Satisficing Search Taxonomy
| Type | Cost Bound | Approach |
|---|---|---|
| Optimal | = C* | A*, UCS |
| Bounded suboptimal | ≤ W × C* | Weighted A* with W > 1 |
| Bounded-cost | ≤ some threshold T | Find any solution costing ≤ T |
| Unbounded-cost | Any solution | Speedy search, greedy |
Speedy search: uses h_speedy = estimated number of actions to goal (ignores cost), and runs greedy best-first on this. Minimizes search time at the expense of solution quality.
Bidirectional Heuristic Search (Section 3.5.6)
Applying A* in both directions simultaneously.

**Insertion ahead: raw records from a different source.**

Relaxed point defects in NaGeS2 (P-1)

Each is one defect in a periodic cell, named by the atoms that it adds and removes. Nearby atoms may have rearranged, and its site needn't be the most stable one. Unless it was free, the lattice is the bulk crystal's, which may come from another functional.

S in place of one Ge atom (Ge17Na18S37, charge +1, atomic moments summing to 0.7 μB), relaxed in r2SCAN:
72
Lattice="-0.9021 -5.7411 -10.0812 -10.5591 -8.1201 -0.0808 -10.3117 8.7227 -0.1182" pbc="T T T"
Na -14.821 -5.348 -10.196
S -12.48 -11.244 -9.451
S -9.035 -2.946 -9.383
S -15.945 -2.834 -9.419
Ge -3.955 -3.825 -9.284
Ge -18.029 -3.376 -9.276
S -10.441 -7.419 -9.161
S -17.433 -7.254 -9.207
Ge -11.111 -3.543 -9.229
S -13.72 0.828 -9.224
Na -13.301 -8.755 -8.412
Na -16.586 -0.38 -8.323
Na -9.767 -0.439 -8.282
Ge -4.154 -6.029 -8.249
Ge -11.518 -5.678 -8.173
Ge -18.497 -5.501 -8.221
S -19.134 -2.059 -7.761
S -13.599 -6.068 -7.718
S -5.17 -2.654 -7.737
S -12.216 -2.266 -7.688
S -10.044 2.303 -7.744
S -6.321 -5.99 -7.555
Na -14.826 -3.592 -6.915
Na -8.157 -3.509 -6.852
Na -0.905 -3.902 -6.824
S -17.378 -5.028 -6.279
S -3.324 -5.527 -6.186
S -10.373 -5.19 -6.237
Ge -5.265 -4.338 -6.234
S -12.293 -9.37 -5.798
Ge -18.609 -3.152 -5.791
S -15.45 -1.041 -5.807
Ge -11.62 -3.316 -5.719
S -8.497 -1.053 -5.731
Na -12.682 -6.567 -5.125
Na -15.955 1.567 -5.112
Na -9.191 1.67 -5.136
S -3.417 -1.74 -4.776
Ge -17.161 -1.582 -4.589
S -9.798 4.428 -4.558
S -6.411 -4.139 -4.472
S -13.308 -3.906 -4.509
Ge -10.19 -1.687 -4.544
S -18.372 0.299 -4.087
S -4.388 -0.068 -4.025
S -11.457 0.147 -4.013
Na -13.957 -1.365 -3.39
Na -6.98 -1.501 -3.326
Na -10.533 6.814 -3.31
S -11.678 -7.421 -2.628
S -9.571 -2.783 -2.6
S -16.574 -2.652 -2.628
S -8.203 1.024 -2.567
S -15.128 1.135 -2.569
S -12.975 5.348 -2.459
Ge -17.222 0.773 -2.157
Na -12.012 -4.597 -2.068
Ge -10.28 0.629 -2.101
Ge -3.16 0.22 -2.047
Na -8.583 3.755 -2.009
Na -5.089 -4.828 -1.896
S -7.962 -6.184 -1.054
Ge -10.685 -1.512 -1.057
Ge -17.676 -1.355 -1.103
S -4.271 1.986 -1.108
S -11.368 2.355 -1.102
Ge -3.659 -1.957 -1.034
S -12.764 -2.099 -0.938
S -9.207 6.242 -0.881
S -5.801 -2.185 -0.713
Na -10.295 -7.947 -0.195
Na -6.846 0.417 -0.138

S in place of one Ge atom (Ge17Na18S37, charge -1, atomic moments summing to 0.6 μB), relaxed in r2SCAN:
72
Lattice="-0.9021 -5.7411 -10.0812 -10.5591 -8.1201 -0.0808 -10.3117 8.7227 -0.1182" pbc="T T T"
S -12.514 -11.363 -9.472
S -8.983 -3.036 -9.377
S -15.961 -2.827 -9.409
S -17.393 -7.23 -9.268
Ge -18.047 -3.364 -9.301
S -10.5 -7.527 -9.17
Ge -11.058 -3.625 -9.231
S -13.788 1.148 -9.174
Ge -4.041 -3.768 -9.141
Na -13.343 -8.809 -8.486
Na -16.579 -0.232 -8.392
Ge -18.479 -5.501 -8.257
Na -9.693 -0.538 -8.296
Ge -11.517 -5.752 -8.176
Ge -4.493 -5.862 -8.057
S -13.622 -6.081 -7.78
S -19.163 -2.071 -7.783
S -10 2.205 -7.755
S -12.173 -2.323 -7.716
S -6.592 -6.195 -7.616
S -5.069 -2.423 -7.586
Na -0.839 -4.032 -6.923
Na -14.817 -3.547 -6.929
Na -7.74 -3.712 -6.845
S -17.353 -5.013 -6.313
S -10.384 -5.286 -6.239
S -12.146 -9.569 -6.06
S -3.287 -5.407 -6.142
Ge -18.597 -3.141 -5.813
S -8.46 -1.182 -5.766
S -15.471 -0.941 -5.833
Ge -4.442 -3.505 -5.672
Ge -11.595 -3.395 -5.747
Na -9.093 1.592 -5.151
Na -5.705 -6.842 -5.057
Na -12.975 -6.741 -5.145
S -3.01 -1.978 -4.677
S -13.32 -3.923 -4.565
Ge -10.15 -1.786 -4.568
Ge -17.171 -1.517 -4.631
S -9.759 4.387 -4.566
S -6.124 -3.98 -4.424
S -11.409 0.073 -4.055
S -18.419 0.334 -4.105
S -4.825 0.512 -3.884
Na -13.956 -1.351 -3.467
Na -6.822 -1.431 -3.375
Na -10.666 6.766 -3.304
S -11.908 -7.477 -2.669
S -16.568 -2.611 -2.681
S -9.562 -2.858 -2.61
S -8.202 0.966 -2.57
S -15.165 1.158 -2.618
Ge -3.486 0.324 -2.166
Ge -17.258 0.806 -2.186
Na -12.186 -4.732 -2.053
Ge -10.267 0.556 -2.114
S -12.876 5.291 -2.097
Na -8.5 3.691 -2.018
Na -5.027 -4.779 -1.876
S -7.985 -6.165 -1.068
Ge -10.698 -1.587 -1.091
Ge -17.68 -1.335 -1.143
S -11.349 2.272 -1.095
S -12.795 -2.125 -1.006
Ge -3.727 -1.845 -1.025
S -4.36 2.109 -0.927
S -9.186 6.169 -0.911
S -5.863 -2.287 -0.804
Na -13.89 0.433 -0.177
Na -0.181 -0.122 -0.063
Na -6.749 0.316 -0.148

One interstitial Na atom (Ge36Na37S72, charge +1), relaxed in r2SCAN:
145
Lattice="-11.2138 2.9816 -10.1993 -6.3023 -10.9009 10.0522 -13.0118 6.1428 9.9485" pbc="T T T"
S -9.989 2.244 -7.714
S -13.709 3.276 -6.303
Na -9.084 1.577 -5.136
S -16.639 4.581 -4.576
S -11.417 0.105 -4.046
Na -13.927 -1.381 -3.42
S -16.543 -2.65 -2.663
S -19.909 5.888 -2.704
S -8.178 0.955 -2.554
S -15.137 1.152 -2.617
Ge -17.221 0.79 -2.186
Ge -10.265 0.589 -2.121
Na -15.441 3.902 -2.056
Ge -3.314 0.373 -2.048
Ge -17.665 -1.358 -1.162
S -18.306 2.526 -1.184
Ge -21.015 7.179 -1.175
Ge -10.689 -1.54 -1.065
S -11.356 2.318 -1.109
S -12.77 -2.113 -0.904
Na -13.894 0.414 -0.152
Na -6.962 0.201 -0.067
Na -0.012 -0.001 0
S -18.659 -5.393 0.641
S -15.057 2.918 0.647
S -22.014 3.122 0.569
S -11.681 -5.617 0.695
S -8.119 2.701 0.728
Ge -13.76 -6.168 0.833
S -16.478 -1.463 0.831
Ge -17.142 2.383 0.776
S -19.836 7.024 0.788
S -9.535 -1.706 0.915
Ge -10.204 2.156 0.861
S -2.574 -1.926 0.967
Na -12.182 -3.106 1.734
Na -19.454 -2.905 1.701
Na -15.738 5.436 1.737
Na -22.7 5.631 1.672
Na -5.426 -3.3 1.846
Ge -17.615 0.261 1.813
Ge -10.629 0.021 1.92
Ge -3.651 -0.192 1.968
S -19.684 -0.144 2.269
S -18.251 3.648 2.322
S -7.928 -5.084 2.428
S -14.867 -4.885 2.414
S -5.735 -0.549 2.416
S -12.726 -0.388 2.368
S -11.309 3.447 2.386
Na -17.504 -6.173 3.13
Na -13.897 2.181 3.149
Na -20.875 2.395 3.079
Na -10.531 -6.354 3.2
Na -6.949 1.977 3.227
Na -15.615 -2.246 3.504
S -16.437 0.676 3.75
S -23.371 0.901 3.71
S -13.05 -7.841 3.829
S -9.474 0.501 3.841
S -18.103 -3.541 4.213
Ge -24.621 2.767 4.226
S -21.475 4.965 4.191
Ge -21.254 -5.764 4.256
S -11.163 -3.77 4.323
Ge -17.671 2.585 4.3
S -14.523 4.753 4.258
Ge -7.35 -6.165 4.397
Ge -14.289 -5.999 4.376
S -4.205 -3.958 4.374
Ge -10.722 2.372 4.357
Na -11.744 -0.98 4.946
Na -18.874 -0.729 4.875
Na -4.827 -1.188 4.997
Ge -19.82 -4.141 5.435
S -26.322 2.187 5.42
Ge -23.175 4.384 5.39
Ge -12.843 -4.384 5.525
S -19.372 1.998 5.483
Ge -9.278 3.987 5.529
Ge -16.21 4.183 5.471
S -9.048 -6.74 5.603
S -16.01 -6.545 5.55
Ge -5.906 -4.547 5.561
S -12.421 1.774 5.553
S -21.071 -2.29 5.948
S -14.138 -2.534 6.028
S -17.472 6.037 5.966
S -7.158 -2.681 6.092
Na -23.602 -3.752 6.588
Na -19.988 4.576 6.6
Na -9.66 -4.166 6.713
Na -16.67 -4.019 6.729
Na -13.032 4.364 6.669
S -19.247 -5.22 7.396
S -17.835 -1.441 7.413
S -24.798 -1.225 7.389
S -15.642 3.093 7.427
S -22.595 3.31 7.362
S -12.277 -5.426 7.501
S -10.9 -1.642 7.511
Ge -26.884 -1.592 7.822
Ge -19.919 -1.804 7.883
Na -25.1 1.526 7.94
Ge -12.976 -1.993 7.98
Na -18.143 1.314 8.009
Na -7.834 -7.417 8.127
Na -14.788 -7.217 8.087
Na -11.194 1.122 8.078
S -27.956 0.152 8.838
Ge -20.349 -3.933 8.945
S -20.997 -0.07 8.88
S -10.696 -8.79 9.005
Ge -13.405 -4.138 9.019
S -14.058 -0.259 8.958
Ge -16.758 4.385 8.955
S -22.429 -4.498 9.082
S -18.839 3.823 9.097
S -8.524 -4.903 9.221
S -15.481 -4.709 9.173
S -11.88 3.628 9.175
Na -16.62 -2.175 9.94
Na -23.566 -1.989 9.863
Na -9.677 -2.378 9.991
S -17.749 0.335 10.7
Ge -19.829 -0.233 10.849
S -19.178 -4.097 10.902
Ge -12.881 -0.422 10.929
Ge -9.525 -8.96 10.964
S -12.224 -4.285 10.966
Ge -27.22 -2.155 11.848
Na -15.09 -5.682 11.87
Ge -20.261 -2.361 11.91
Ge -13.31 -2.554 11.983
S -22.347 -2.728 12.347
S -15.393 -2.929 12.417
S -10.637 -7.671 12.499
S -13.986 0.867 12.456
Na -16.598 -0.399 13.211
S -19.11 -1.884 13.838
S -13.877 -6.344 14.386
Na -21.444 -3.369 14.933
Na -14.492 -3.567 15.003
S -16.825 -5.048 16.094
S -20.542 -4.016 17.516

One Na vacancy (Ge36Na35S72, charge -1), relaxed in r2SCAN:
143
Lattice="-11.2138 2.9816 -10.1993 -6.3023 -10.9009 10.0522 -13.0118 6.1428 9.9485" pbc="T T T"
S -9.96 2.18 -7.686
S -13.712 3.26 -6.291
Na -9.058 1.596 -5.144
S -16.658 4.558 -4.561
S -11.415 0.099 -4.043
Na -13.931 -1.381 -3.415
S -16.552 -2.635 -2.657
S -19.876 5.919 -2.718
S -15.134 1.151 -2.617
S -8.182 0.954 -2.549
Ge -17.222 0.786 -2.181
Ge -10.268 0.584 -2.113
Na -15.448 3.903 -2.05
Ge -3.293 0.378 -2.035
S -18.297 2.523 -1.173
Ge -21.033 7.178 -1.167
Ge -17.659 -1.346 -1.129
S -11.352 2.32 -1.109
Ge -10.694 -1.545 -1.049
S -12.776 -2.114 -0.909
Na -6.928 0.213 -0.072
Na -13.907 0.4 -0.135
S -18.682 -5.319 0.609
S -15.047 2.915 0.648
S -21.996 3.094 0.596
S -11.674 -5.605 0.718
S -8.102 2.722 0.705
Ge -13.768 -6.165 0.82
S -16.486 -1.521 0.831
Ge -17.129 2.351 0.792
S -19.807 7.042 0.772
S -9.524 -1.703 0.915
Ge -10.184 2.162 0.859
S -2.669 -2.018 1.025
Na -22.67 5.64 1.65
Na -19.394 -2.899 1.719
Na -5.422 -3.271 1.838
Na -12.386 -3.1 1.793
Ge -17.559 0.214 1.842
Na -15.735 5.422 1.756
Ge -10.609 0.032 1.921
Ge -3.643 -0.198 1.964
S -19.647 -0.146 2.283
S -18.232 3.636 2.326
S -7.927 -5.08 2.429
S -14.875 -4.87 2.36
S -5.743 -0.522 2.419
S -12.697 -0.342 2.355
S -11.291 3.455 2.385
Na -17.485 -6.216 2.991
Na -20.842 2.378 3.088
Na -10.546 -6.336 3.201
Na -6.938 1.982 3.22
Na -13.892 2.187 3.164
S -23.365 0.894 3.712
S -13.034 -7.784 3.816
S -9.46 0.516 3.846
S -16.404 0.687 3.768
S -18.122 -3.585 4.233
Ge -24.61 2.762 4.228
S -21.466 4.947 4.203
Ge -14.31 -5.951 4.325
Ge -21.266 -5.783 4.27
S -11.166 -3.738 4.32
Ge -17.651 2.553 4.301
S -14.512 4.754 4.283
Ge -7.358 -6.156 4.403
S -4.214 -3.962 4.379
Ge -10.71 2.388 4.369
Na -25.702 -0.593 4.811
Na -11.792 -0.967 4.942
Na -18.736 -0.81 4.86
Na -4.827 -1.184 4.991
Ge -19.818 -4.166 5.433
S -26.314 2.186 5.423
Ge -23.17 4.379 5.399
S -16.014 -6.531 5.52
Ge -12.877 -4.33 5.501
S -19.362 1.961 5.482
Ge -9.262 4.005 5.531
Ge -16.217 4.174 5.476
S -9.061 -6.724 5.599
Ge -5.917 -4.539 5.574
S -12.406 1.808 5.57
S -14.125 -2.463 6.034
S -21.069 -2.292 5.955
S -17.493 6.007 5.986
S -7.163 -2.671 6.09
Na -16.635 -3.964 6.638
Na -23.59 -3.758 6.581
Na -19.982 4.56 6.6
Na -9.685 -4.155 6.714
Na -13.045 4.436 6.818
S -19.237 -5.233 7.418
S -17.831 -1.435 7.447
S -24.786 -1.254 7.383
S -15.655 3.093 7.442
S -22.601 3.302 7.372
S -12.296 -5.412 7.476
S -10.882 -1.632 7.519
Ge -26.886 -1.58 7.838
Ge -19.919 -1.81 7.88
Na -14.792 -7.199 8.047
Ge -12.97 -1.991 7.96
Na -18.143 1.322 8.009
Na -25.106 1.494 7.964
Na -11.134 1.122 8.083
Na -7.861 -7.416 8.155
S -27.859 0.24 8.777
Ge -20.344 -3.939 8.943
S -21.004 -0.075 8.886
S -10.72 -8.818 9.031
Ge -13.399 -4.127 9.01
S -14.042 -0.255 8.971
Ge -16.76 4.389 8.982
S -22.426 -4.498 9.097
S -18.855 3.828 9.084
S -8.532 -4.87 9.207
S -15.482 -4.692 9.154
S -11.844 3.54 9.196
Na -16.621 -2.177 9.937
Na -23.602 -1.99 9.874
Na -9.658 -2.379 10.001
S -17.752 0.338 10.71
S -19.176 -4.097 10.911
Ge -12.869 -0.431 10.931
Ge -19.833 -0.232 10.85
Ge -9.494 -8.955 10.97
S -12.231 -4.3 10.975
Ge -27.235 -2.154 11.837
Na -15.08 -5.679 11.852
Ge -20.26 -2.361 11.915
Ge -13.307 -2.562 11.983
S -15.395 -2.928 12.419
S -22.346 -2.73 12.351
S -10.653 -7.696 12.52
S -13.976 0.859 12.459
Na -16.597 -0.395 13.217
S -19.112 -1.876 13.845
S -13.869 -6.334 14.362
Na -21.468 -3.372 14.946
S -16.817 -5.039 16.094
S -20.568 -3.957 17.49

The key complications are:
- Using f_F(n) = g_F(n) + h_F(n) for forward nodes and f_B(n) = g_B(n) + h_B(n) for backward nodes.
- Naive bidirectional A* is not guaranteed to find the optimal solution when the frontiers meet — the joining path may not be optimal.
The lb lower bound: For any forward node m and backward node n, the cost of any solution passing through both is at least:
lb(m, n) = max(g_F(m) + g_B(n), f_F(m), f_B(n))The f_2 evaluation function (for the BIBF approach):
f_2(n) = max(2*g(n), g(n) + h(n))This ensures we never expand a node from either frontier with
g(n) > C*/2. The algorithm “meets in the middle” in the
sense that when the two frontiers touch, no expanded node has g >
C*/2.
Result: Bidirectional search with f_2 and an admissible h is complete and optimal.
When to use bidirectional search: - With a mediocre heuristic: bidirectional significantly outperforms unidirectional A - With a very good heuristic: unidirectional A is already focused; bidirectional adds little - With a poor heuristic: both have similar complexity
A* Summary
f(n) = g(n) + h(n)
= (actual cost from start to n) + (estimated cost from n to goal)
= estimated total cost of optimal solution through n| Property | Value | Condition |
|---|---|---|
| Complete | Yes | Finite branching factor, finite action costs |
| Cost optimal | Yes | h is admissible |
| Optimally efficient | Yes | h is consistent |
| Time | O(b^d) worst case | Better with good h |
| Space | O(b^d) | All nodes stored; memory is the main issue |
The space problem: A* stores all generated nodes. For large problems, memory is exhausted before time. This motivates memory-bounded variants (IDA, RBFS, SMA) covered in the next section.